I rode back to headquarters; only to find that the decision had been taken or perhaps that McClellan was incapable of any decision; his mind halting, as usual, between two opinions; and the negative in the end prevailing over the positive. He had an irresistible impulse to do nothing he could leave undone. I asked for General Sedgwick. He had been badly wounded--I think thrice wounded, but had fought on till the third--and been carried off the field. Nobody could tell me where he was. I saw him once again. A Rebel bullet laid him low at Spottsylvania. One of the best generals we had: a man of utterly transparent honesty, simplicity, and truth of {150} character; trusted, beloved, ardently followed by his men; a commander who had done great things and was capable of greater.

Since it was too late to get anything through to New York that night, I wasted some hours in one camp and another. Perhaps they were not wasted. I heard everywhere a chorus of execration. McClellan's name was hardly mentioned without a curse. Not a soldier in the ranks who did not believe it had been possible to drive Lee into and over the Potomac.

At nine o'clock in the evening I started for Frederick, thirty miles away. My horse had two bullets in him, and I had to commandeer another from a colleague, who objected but yielded. I reached Frederick at three in the morning, sleeping in the saddle a good part of the way, as I had been up since four o'clock of the morning before. The telegraph office was closed, and nobody knew where the telegraph clerk lived. I thought it odd that in time of war, and after an important battle, the Government at Washington should have kept open no means of communication with the general commanding; but so it was. Frederick was the nearest and, so far as I knew, the only available telegraph office. There was no field telegraph. The wires were not down, but the operator was sleeping peacefully elsewhere.

He reappeared about seven. I asked him if he would take a message. After some demur he promised to try to get a short one through. I sat down on a log by the door and began to write, {151} giving him sheet after sheet till a column or more had gone, as I supposed, to New York. _The Tribune_ had been notified that a message was coming. But neither my private notice to _The Tribune_ nor my story of the battle was sent to New York. It was sent to the War Office at Washington, and such was the disorder then prevailing that it was the first news, or perhaps only the first coherent account, of the battle which reached the War Office and the President. They kept it to themselves during all that day. At night, in time for next morning's paper, it was released, wired on, and duly appeared in Saturday's _Tribune_.

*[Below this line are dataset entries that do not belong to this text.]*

* bare Cu(100), ordered monolayer of the carboxylic acid C3H6O2 (R-COOH → RCOO* + ½ H2, R = ethyl), 3.94 molecules per nm², 1 per cell: rev-vdW-DF2 (remark: not checked against measurements) grafting energy per molecule from the vapour onto the ungrafted surface (favourable when negative) -1.02 eV, reaction energy per unit area relative to the uncoated surface and gas-phase molecules (negative = favorable) -4.0 eV/nm², φ (uncoated substrate) 4.81 eV
* bare monoclinic WO3(001), ordered monolayer of the phosphonic acid C2H7O3P (R-PO(OH)2 → RPO3H* + H*, R = ethyl, H* on a surface anion), 3.69 molecules per nm², 2 per cell: r²SCAN+rVV10 on rev-vdW-DF2 geometries (remark: not checked against measurements; protons moved, so the layer isn't quite the equation's product) grafting energy per molecule from the vapour onto the ungrafted surface (favourable when negative) -2.25 eV
* bare Au(111), ordered monolayer of the alkyne C20H38 (R-C≡CH → RCC* + ½ H2, R = octadecyl), 3.92 molecules per nm², 2 per cell: rev-vdW-DF2 (remark: not checked against measurements; without the herringbone reconstruction) grafting energy per molecule from the vapour onto the ungrafted surface (favourable when negative) -1.26 eV, reaction energy per unit area relative to the uncoated surface and gas-phase molecules (negative = favorable) -4.9 eV/nm², φ (uncoated substrate) 5.49 eV
* clean monoclinic HfO2(001), ordered monolayer of the phosphonic acid C12H27O3P (R-PO(OH)2 → RPO3H* + H*, R = dodecyl, H* on a surface anion), surface density 3.79 molecules per nm², 1 in each cell: r²SCAN+rVV10 on rev-vdW-DF2 geometries (remark: not checked against measurements; includes a rearrangement of the surface) grafting energy per molecule from the vapour onto the ungrafted surface (favourable when negative) -4.75 eV
* clean Ru(0001), ordered monolayer of the phosphonic acid C4H11O3P (R-PO(OH)2 → RPO3* + H2, R = butyl), surface density 3.17 molecules per nm², 1 in each cell: BEEF-vdW on rev-vdW-DF2 geometries (remark: not checked against measurements) grafting energy per molecule from the vapour onto the ungrafted surface (favourable when negative) -1.63 eV, φ (uncoated substrate) 5.23 eV
* Si(111), with one H on each top Si atom, ordered monolayer of the alkene C13H26 (Si-H* + R-CH=CH2 → Si-CH2CH2R*, R = undecyl), 3.91 molecules per nm², 2 per cell: rev-vdW-DF2 (remark: not checked against measurements) grafting energy per molecule from the vapour onto the ungrafted surface (favourable when negative) -2.25 eV, reaction energy per unit area relative to the uncoated surface and gas-phase molecules (negative = favorable) -8.8 eV/nm²
* pristine TiN(100), ordered monolayer of the phosphonic acid C8H19O3P (R-PO(OH)2 → RPO3H* + ½ H2, R = octyl), surface density 3.2 molecules per nm², 2 in each cell: r²SCAN+rVV10 on rev-vdW-DF2 geometries (remark: not checked against measurements) grafting energy per molecule from the vapour onto the ungrafted surface (favourable when negative) -3.91 eV, φ (uncoated substrate) 2.79 eV
* pristine Cu2O(111), ordered monolayer of the carboxylic acid C13H10O2 (R-COOH → RCOO* + H*, R = biphenyl-4-yl, H* on a surface anion), surface density 3.23 molecules per nm², 1 in each cell: rev-vdW-DF2 (remark: not checked against measurements; a non-stoichiometric surface may be more stable; protons moved, so the layer isn't quite the equation's product; includes a rearrangement of the surface) grafting energy per molecule from the vapour onto the ungrafted surface (favourable when negative) -2.14 eV, reaction energy per unit area relative to the uncoated surface and gas-phase molecules (negative = favorable) -6.9 eV/nm²
* clean W(110), ordered monolayer of the phosphonic acid C11H25O3P (R-PO(OH)2 → RPO3H* + ½ H2, R = undecyl), surface density 3.54 molecules per nm², 1 in each cell: rev-vdW-DF2 (remark: not checked against measurements) grafting energy per molecule from the vapour onto the ungrafted surface (favourable when negative) -3.50 eV, reaction energy per unit area relative to the uncoated surface and gas-phase molecules (negative = favorable) -12.4 eV/nm², φ (uncoated substrate) 5.06 eV
* bare (101) surface of anatase TiO2, ordered monolayer of the thiol C2H6S (R-SH → RS* + H*, R = ethyl, H* on a surface anion), surface density 2.58 molecules per nm², 1 in each cell: rev-vdW-DF2 (remark: not checked against measurements; protons moved, so the layer isn't quite the equation's product) grafting energy per molecule from the vapour onto the ungrafted surface (favourable when negative) -0.93 eV, reaction energy per unit area relative to the uncoated surface and gas-phase molecules (negative = favorable) -2.4 eV/nm²
* bare α-Al2O3(0001), ordered monolayer of the carboxylic acid C11H5F17O2 (R-COOH → RCOO* + H*, R = 1H,1H,2H,2H-perfluorodecyl, H* on a surface anion), 2.04 molecules per nm², 2 per cell: optB88-vdW on rev-vdW-DF2 geometries (remark: not checked against measurements; a surface atom has sunk, which raises the work function, and another form may be as low) grafting energy per molecule from the vapour onto the ungrafted surface (favourable when negative) -3.71 eV
* clean Ta(110), ordered monolayer of the phosphonic acid C4H11O3P (R-PO(OH)2 → RPO3H* + ½ H2, R = butyl), surface density 4.35 molecules per nm², 1 in each cell: BEEF-vdW on rev-vdW-DF2 geometries (remark: not checked against measurements) grafting energy per molecule from the vapour onto the ungrafted surface (favourable when negative) -2.94 eV, φ (uncoated substrate) 5.01 eV
* clean Co(0001), ordered monolayer of the amine C18H39N (R-NH2 → RNH2*, R = octadecyl), surface density 4.76 molecules per nm², 1 in each cell: r²SCAN+rVV10 on rev-vdW-DF2 geometries (remark: not checked against measurements) grafting energy per molecule from the vapour onto the ungrafted surface (favourable when negative) -2.26 eV, φ (uncoated substrate) 5.12 eV
* clean Mo(110), ordered monolayer of the thiol C11H24S (R-SH → RS* + ½ H2, R = undecyl), surface density 4.09 molecules per nm², 2 in each cell: BEEF-vdW on rev-vdW-DF2 geometries (remark: not checked against measurements) grafting energy per molecule from the vapour onto the ungrafted surface (favourable when negative) -2.87 eV, φ (uncoated substrate) 4.80 eV
* clean monoclinic ZrO2(-111), ordered monolayer of the thiol C11H24S (R-SH → RS* + H*, R = undecyl, H* on a surface anion), surface density 4.51 molecules per nm², 2 in each cell: optB88-vdW on rev-vdW-DF2 geometries (remark: not checked against measurements; protons moved, so the layer isn't quite the equation's product) grafting energy per molecule from the vapour onto the ungrafted surface (favourable when negative) -2.38 eV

I never doubted that when my telegram had once been sent I should find a train to Baltimore. There was none. I saw one official after another. Nobody knew, or nobody would say, when a train would leave. It might go at any moment, or not at all. I tried in vain for a special. There could be no special without military warrant. I wired the War Office and got no answer. It was trying work, for what I had hoped was to reach New York in time for Saturday morning's paper. Finally, I was allowed to travel by a mixed train which arrived in Baltimore some ten minutes before the Washington express for New York came in.

That is all the margin there was. The cars were lighted by oil lamps, dimly burning, one at each end of the car, hung near the ceiling. I had to choose between the chance of wiring a long and as yet unwritten dispatch from Baltimore, {152} and going myself by train. The first word at the telegraph office settled it. They would promise nothing.

So by the light of the one dim oil lamp, above my head, standing, I began a narrative of the battle of Antietam. I wrote with a pencil. It must have been about nine o'clock when I began. I ended as the train rolled into Jersey City by daylight. The office knew that a dispatch was coming, the compositors were waiting, and at six o'clock the worst piece of manuscript the oldest of them had ever seen was put into their hands. But they were good men, and there were proof-readers of genius, and somewhere near the uptown breakfast hour, _The Tribune_ issued an extra with six columns about Antietam.